When student’s comment, “I want to learn how to make my photographs look as good as yours”, my response is always the same, “All it takes is passion and 10,000 hours”.
In Malcolm Gladwell’s 2008 best seller, Outliers, he explains that the secret to success in any field is 10,000 hours of practice. Not just any practice, but dedicated, intensive, perfect practice. Think about that for a minute. Imagine devoting 10,000 hours of your time to your photography. Chances are, if you did, you would be pleased with the results.
I know of no magic formula for improving your photographic skills other than time and commitment. And I’m not talking about a little bit of time, here and there, squeezed between other more important priorities. I’m talking about a dedicated, long term, ongoing commitment to learning the art and craft of photography, the kind of commitment that is not likely sustained unless you share a true passion for photography.
There are many ideas on what you “should do” or “can do” to improve your photographic skills, but for me it really boils down to a few basic concepts: shoot, edit, print, and repeat.
1) Shoot a lot
There is no way to get good at photography if you don’t make a lot of photographs. The more you shoot, the more you learn about light and how you see the world, two important aspects of being a good photographer. A critical byproduct of shooting a lot is becoming intimately familiar with your camera gear so it’s operation is second nature (another critical component of being a good photographer).
2) Edit your successes
Review your results and identify “successes” and “failures”. Spend time analyzing both. Looking at your “failures” can often lead to a deeper photographic and personal understanding than limiting your review to only your “successes”.
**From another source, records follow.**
| formula | space group | case | functional | remark | N↑ − N↓ in the atom's Voronoi cell [electrons] |
|---|---|---|---|---|---|
| diamond cubic Si | - | Au substitutional next to a N substitutional (AuSi–NSi), charge +1, spin 1/2, about C1 symmetry, nucleus: Si with 4 Si at 2.32 to 2.36 Å, 6.09 Å from the atom with the most spin | r2SCAN on HSE06 geometries | - | 0.038 |
| 4H-SiC | - | substitutional Zn impurity at the Si site (ZnSi), 4H polytype, charge -1, spin 1/2, on the hexagonal site of Si, about Cs symmetry, nucleus: Si with 4 C at 1.85 to 1.89 Å, 1.85 Å from the atom with the most spin | r2SCAN on HSE06 geometries | - | 0.001 |
| beta-Si3N4 | P63/m | P on Si's site next to P on Si's site, charge -1, spin 1/2, about C1 symmetry, nucleus: P with 4 N at 1.54 to 1.70 Å, part of the defect, 4.57 Å from the atom with the most spin | PBEsol on HSE06 geometries | this charge is never the stable one | 0.000 |
| baddeleyite-type HfO2 | - | substitutional Ti impurity at the Hf site next to an O monovacancy (TiHf–VO), charge -1, spin 1/2, on the O site with 3 Hf at a mean 2.08 Å, about C1 symmetry, nucleus: Ti with 6 O at 2.04 to 2.41 Å, part of the defect and with the most spin | PBEsol on HSE06 geometries | - | 0.870 |
| zircon-type HfSiO4 | - | substitutional N impurity at the O site next to H at an interstitial site (N_O–H_i), charge +1, spin 1/2, about C1 symmetry, nucleus: Hf with 7 O at 2.04 to 2.30 Å, 1 N at 2.23 Å and 1 H at 2.55 Å, 2.23 Å from the atom with the most spin | PBEsol on HSE06 geometries | this charge is never the stable one | -0.008 |
| quartz (SiO2) | P3221 | substitutional C impurity at the O site next to F at an interstitial site (C_O–F_i), charge 0, spin 1/2, about C1 symmetry, nucleus: C with 1 F at 1.36 Å and 2 Si at 1.82 Å, part of the defect and with the most spin | r2SCAN on HSE06 geometries | - | 0.763 |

First-principles data

## Sc4PtCu2Ga intermetallic (space group R-3m), (10-10) surface, 4.0 Å film
r2SCAN+SOC results
work function: 3.32 eV

## NbWMo intermetallic, (110)-oriented film, about 8 Å thick ({10-10} on the underlying hexagonal axes)
HSE06 results
work function: 3.98 eV

## CuBi intermetallic, indium at the bismuth position (InBi) (11-fold site) in a sheet, 1 in 16
r2SCAN results
remark: doubtful
work function: 3.90 eV

## molybdenum iridium nickel germanide (Mo2IrNiGe2) (space group P-4m2), (001) surface, 18.9 Å film
PBEsol results
work function: 4.28 eV

## Ag2CuSbSe4 (space group I-42m), (100) surface, 14.3 Å film
rev-vdW-DF2 results
work function: 5.05 eV

## radium nitride (RaN2) (space group C2/c), (010) surface, 4.5 Å film
rMS-RPBEl results
work function: 1.17 eV

## V5GaAl2 intermetallic, (100)-oriented film, about 9 Å thick ({110} on the underlying tetragonal axes), with Mg for the outermost Al
r2SCAN results
work function: 4.24 eV

## NbPt, (100) film, about 9 Å thick, with Ti for the outermost Nb
SCAN+rVV10 results
work function: 4.57 eV

## nickel selenide (0001) (space group P6_3/m), 7.5 Å film
LDA results
work function: 4.93 eV

## IrCo2Al, (110) film, about 7 Å thick, with Ga for the outermost Al
HSE06 results
remark: doubtful
work function: 4.29 eV

## Co2Pd3Ni4 (space group C2/m), (001) surface, 11.0 Å film
LDA results
work function: 5.05 eV

## tin mercury sulfide (SnHgS2) (space group P-1), (110) surface, 9.2 Å film
r2SCAN results
work function: 4.84 eV

## HfMoN2 (space group Pnma), (010) surface, 4.5 Å film
r2SCAN+SOC results
work function: 3.90 eV

## TiV5 intermetallic (space group Cmmm), (100) surface, 6.5 Å film
PBEsol results
work function: 4.87 eV

## Nb2Cu, (101) film, about 8 Å thick, with Ag for the outermost Cu
r2SCAN results
work function: 4.21 eV

## Ti3MoCo2 intermetallic, (101)-oriented film, about 9 Å thick ({310} on the underlying cubic axes), with Ir for the outermost Co
r2SCAN results
remark: doubtful
work function: 4.05 eV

[DFT (r2SCAN)] MnVMoO6 (space group P1, #1): magnetic moment = 0.00 μ_B/atom
[DFT (PBE)] Rb3ScBr4Cl2 (space group C2/c, #15): volume per atom = 41.8 A^3/atom
[r²SCAN+rVV10] Nb9Se (space group Cmcm, #63): calculated density = 8.53 g/cm3, ΔE vs. competing phases = 43 meV per atom, E_coh = 6.51 eV/atom, DOS at the Fermi level = 0.86 per eV per atom
[r²SCAN+D4] SOCl2·H2O (space group P21): ΔE vs. competing phases = 48 meV per atom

Calculated properties

| formula | symmetry | theory | result |
|---|---|---|---|
| Sr₂LaTaO₆ | I4/m | HSE06 | calculated VBM–CBM gap 5.20 eV |
| ThSbTe | I4/mmm | r²SCAN+rVV10 | volume per atom 29.8 A^3/atom |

Computed values

Q: What does DFT-LDA give for the (0001) facet of rhombohedral Bi in R-3m, #166 (film 11.5 angstroms in thickness)?
A: The specific surface energy is 0.36 J/m².
In experiments on Bi (phase not stated), the mean surface energy is 0.5 J/m² (513 K).

Q: What does PBE+D3(BJ) give for the (110) facet of MgLiBi in F-43m, #216 (film 4.6 angstroms in thickness) (remark: doubtful: it includes the strain energy of another functional's geometry)?
A: The specific surface energy is 0.46 J/m².

Q: What does optB86b-vdW give for the (100) facet of β-Ga₂O₃ in C2/m, #12 (film 17.9 angstroms in thickness) (remark: doubtful: it includes the strain energy of another functional's geometry)?
A: The specific surface energy is 0.77 J/m².

Q: What does SevenNet-0 (machine-learned potential) give for the (110) facet of monoclinic Cr₃Te₄ (film 11.2 angstroms in thickness)?
A: The specific surface energy is 0.45 J/m².

Task: estimate the rev-vdW-DF2 result for the (001) facet of MgCuAs in P4/nmm, #129 (film 12.5 angstroms in thickness) (remark: doubtful: it includes the strain energy of another functional's geometry).
Answer: specific surface energy 0.72 J/m²

Task: estimate the MACE-MPA-0 (machine-learned potential) result for the (001) facet of orthorhombic SrRuO₃ (film 5.5 angstroms in thickness).
Answer: specific surface energy 1.07 J/m²

Task: estimate the PET-OMat-S (machine-learned potential) result for the (11-20) facet of MgCd₂S₂Se in P3m1, #156 (film 6.3 angstroms in thickness).
Answer: specific surface energy 0.41 J/m²

Task: estimate the PET-OMAD-S (machine-learned potential) result for the (110) facet of MgTaN₂ in P4/mmm, #123 (film 8.7 angstroms in thickness).
Answer: specific surface energy 1.22 J/m²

In4BrClI2 (space group No. 8)
functional: HSE06
theoretical direct gap Eg,dir: 1.432 eV

sulphur (S) (space group No. 152)
functional: r2SCAN
B0: 12 GPa
observed: S (orthorhombic, Fddd): bulk modulus 7.7 GPa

Crystal  Space group  Case  Functional  Remark  Result
cadmium iron oxide (CdFe₂O₄)  #141  under +4.5% shear between [110] and [001]  PET-OMat-S (machine-learned potential)  doubtful  energy relative to the unstrained cell 5.529 meV/atom; shear stress 3.206 GPa
Al₃P₂As  #44  +1% uniaxial deformation along [001]  AM05  -  energy relative to the unstrained cell 0.531 meV/atom; uniaxial stress, positive in tension 0.812 GPa
zinc-blende HgSe  F-43m  +2.4% biaxial strain in the (111) plane, other dimensions held  DFT-LDA  -  energy relative to the unstrained cell 12.40 meV/atom; mean in-plane stress, positive in tension 2.793 GPa
LaCo₃B₄O₁₂  #155  under biaxial strain of +3% in the (0001) plane, other dimensions fixed  SevenNet-l3i5 (machine-learned potential)  -  energy relative to the unstrained cell 18.14 meV/atom; mean in-plane stress, positive in tension 9.083 GPa
CaMgZn₄As₄  #10  under +2.25% shear between [100] and [010]  DFT (PBE)  -  energy relative to the unstrained cell 0.620 meV/atom; shear stress 0.426 GPa
Ta₂MoReS₈  #8  under biaxial strain of +2.4% in the (100) plane, other dimensions fixed  PBE+D3(BJ)  -  energy relative to the unstrained cell 15.69 meV/atom; mean in-plane stress, positive in tension 5.932 GPa
ordered Ge₀.₅Si₀.₅O₂  #173  [0001] axis strained by +3%, remaining dimensions unchanged  rigid-ion Morse (force field)  doubtful  energy relative to the unstrained cell 10.66 meV/atom; uniaxial stress, positive in tension 5.949 GPa
ordered Sn₀.₅Ge₀.₅  #156  (0001) in-plane biaxial strain of -1%  DFT-LDA  -  energy relative to the unstrained cell 1.769 meV/atom; mean in-plane stress, positive in tension -1.055 GPa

compound	case	method	remark	result
α-cristobalite SiO2(101) with 4.9 single silanols per nm²	reaction O-SiMe3* + NH3 → O-H* + SiMe3(NH2) (inhibitor's displacement; following O-H* + SiMe3(NMe2) → O-SiMe3* + HNMe2; the grafted Si is bonded to one O of the surface), 1.63 nm² cell	HSE06-D3(BJ)//r2SCAN+rVV10	not checked against measurements; a higher saddle may lie on the way	activation barrier from the adsorbed state 1.82 eV; energy of the transition state above the separated reactants 1.12 eV; reverse activation energy from the adsorbed products 0.90 eV; ΔE‡_overall, largest rise from any state to a subsequent one, desorption step included 1.82 eV
Si(100)-(2×1), with one H on each dimer atom	etch step (*Si)2(*SiH)SiH + HF(g) + HF(g) → (*Si)2(*SiH)SiF + HF(g) + H2(g) (HF replacing H, with a second HF as the proton's relay), 1.18 nm² cell	r2SCAN+rVV10	this method missed its lab check on barriers	intrinsic activation energy (relative to the adsorbed reactant) 1.17 eV; ΔE_TS (relative to the separated reactants) 0.59 eV; reverse activation energy from the adsorbed products 2.04 eV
{"formula": "Ga2B2AsP3", "sg": "Pm", "xc": "GGA-PBEsol", "E_form [eV/atom]": -0.18}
Calculated properties

DFT-PBE gives intermetallic MnCoAlIn in Imma, #74 a density of states within about 0.4 eV of the Fermi level of 0.886 states/eV per atom, a spin polarisation near the Fermi level of -38.26 %, a largest spin moment on one atom of 2.588 μB and an energy of mixing from MnCoAl2 and MnCoIn2 in the P4/mmm structure of 109.3 meV/atom.
DFT-PBEsol predicts that Mo3Al2C in P4132 has a density of states within about 0.4 eV of the Fermi level of 0.657 states/eV per atom.
DFT-PBE gives nickeline (NiAs) in P63/mmc a density of states within about 0.4 eV of the Fermi level of 0.570 states/eV per atom.
DFT-PBEsol predicts that the cobalt ruthenium silicide CoRu₃Si₈ in Pm3̄m, #221 has a density of states within about 0.4 eV of the Fermi level of 0.483 states/eV per atom.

Post process the images that show the most promise. The choice of imaging software, (Photoshop vs. Lightroom vs. iOS apps, etc.), is not nearly as important as making a commitment to thoroughly learn whatever software you do use. Your thought process and choices made during post processing play an enormous role in the final look and feel of your photographs. Anything less than mastery of the software will severely hamper your ability make the most of your images.
3) Print your best work
There are many ways to share your photographs but I stand firmly in the camp of producing fine art prints. For me, a photograph is not complete until it has been printed satisfactorily, and once printed, shared with others. Sharing creative work can be very daunting, even for experienced photographers, but committing to “put your work out for all see” helps ensure that you perform to the very best of your abilities.
Repeat Steps 1 through 3, for at least 10,000 hours.
The act of shooting will affect the way you see the world, and help you recognize and develop your personal style. Post processing and printing will influence and improve your visual and aesthetic skills. Sharing work provides valuable feedback that helps you grow as an artist and photographer.
Of course there are other things you can do to further your photography, (i.e. take classes, study the masters, read, be curious, experiment, make mistakes, challenge yourself, etc.), but never underestimate the value of merely shooting, editing, printing … repeat.
If you are considering any New Year’s resolutions, ask yourself the following: “How many hours did I spend on my photography in 2013?” and “How was the time spent?”. Adjust for 2014 accordingly.